+++ Given passage +++

"""
CPDAG (Completed Partially Directed Acyclic Graph) and MEC operations.

A CPDAG represents a Markov Equivalence Class (MEC) - the set of DAGs
that encode the same conditional independence relationships.
"""

from __future__ import annotations

from typing import Set, List, Tuple, Optional, FrozenSet, Iterator
from collections import deque
import numpy as np

from .dag import DAG


class CPDAG:
    """
    Completed Partially Directed Acyclic Graph.

    Represents a Markov Equivalence Class where:
    - Directed edges are compelled (same in all DAGs in the MEC)
    - Undirected edges are reversible (can go either way)

    Attributes:
        _num_nodes: Number of nodes
        _directed_edges: Set of directed edges (parent, child)
        _undirected_edges: Set of undirected edges as frozensets
    """

    def __init__(self, num_nodes: int):
        """
        Initialize an empty CPDAG.

        Args:
            num_nodes: Number of nodes
        """
        if num_nodes < 1:
            raise ValueError(f"Number of nodes must be positive, got {num_nodes}")

        self._num_nodes = num_nodes
        self._directed_edges: Set[Tuple[int, int]] = set()

+++

Work order.
In the CPDAG code, which exception is raised when the number of nodes is less than 1?

+++ Data +++

Ag2Zn9Al [P4/mmm] by r2SCAN -> absorption of a small sphere in water (400 to 700 nm) 8.2 μm²/μm³, absorption of a small sphere in water (700 to 1350 nm) 0.90 μm²/μm³
tetragonal ErBi2O4I [P4/mmm, tetragonal] by r²SCAN shifted to the HSE06 gap (remark: 4f levels left out) -> calculated onset above band gap 0.55 eV, onset of direct absorption at 10 per μm 3.60 eV, direct absorption at 589 nm 0.00 per μm, efficiency of an ideal solar cell 0.5 μm thick by direct absorption 5.9 %
rhombohedral cesium palladium antimonide Cs6PdSb2 [R-3m, rhombohedral] by r²SCAN+rVV10 -> permittivity at 633 nm (ε1) 6.3, permittivity at 633 nm (ε2) 3.9
orthorhombic LuSeI [Pmmn, orthorhombic] by r²SCAN + SOC -> valence split off energy 0.73 eV, valence spin splitting 0.00 meV, valence spin splitting coefficient α 0.00 eV Å, conduction spin splitting 0.00 meV, conduction spin splitting coefficient α 0.00 eV Å
monoclinic potassium lithium iron iodide KLiFe2I8 [C2/m, monoclinic] by r²SCAN+U+rVV10 -> sizes of spin moments (with spin-orbit coupling, Fe) 3.81 μB
orthorhombic Ca-Mg-Au compound CaMg2Au6 [Immm, orthorhombic] by r2SCAN -> unscreened plasma energy of free electrons 5.88 eV, least unscreened plasma energy over polarisations 4.81 eV, lowest plasmon 8.72 eV, plasmonic quality −ε1/ε2 at 633 nm 0.77, sunlight absorbed by an opaque piece 29 %, daylight through a 10 nm film 31 %
monoclinic scandium iron carbide Sc2Fe17C2 [C2/m, monoclinic] by r2SCAN -> electrons per atom (filled shells, Sc 3d) 1.8, band centre from the Fermi level (filled shells, Sc 3d) -2.12 eV, electrons per atom (filled shells, Fe 3d) 6.7, band centre from the Fermi level (filled shells, Fe 3d) -2.61 eV, electrons per atom (filled shells, C 2p) 3.5, band centre from the Fermi level (filled shells, C 2p) -4.65 eV
hexagonal calcium ruthenium boride CaRu3B2 [P6/mmm, hexagonal] by r2SCAN -> net magnetic moment 0.3 μB/atom
orthorhombic AgTaO3 by r2SCAN -> volume 12 Å³/atom; vs observed: AgTaO3 (R3c): volume = 12.10 Å³/atom (diffraction)
Hg3UTe2Cl6 [P21/c] by r²SCAN+rVV10 -> elastic constant (C44) 9.8 GPa, elastic constant (C55) 10.6 GPa, elastic constant (C66) 11.1 GPa, elastic constant (C15) -1.6 GPa, elastic constant (C25) -8.9 GPa, elastic constant (C35) 4.0 GPa
cubic scandium gallium fluoride ScGaF6 [Fm-3m, cubic] by r2SCAN -> field gradient Vzz (Sc) 0.00 ×10²¹ V/m², field gradient Vzz (Ga) 0.00 ×10²¹ V/m², field gradient Vzz (F) 11.4 ×10²¹ V/m², field gradient's asymmetry (F) 0.00
orthorhombic rubidium silver zinc selenide RbAgZnSe2 [Cmme, orthorhombic] by HSE06 -> calculated band gap 2.5 eV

+++

Exercise response.
ValueError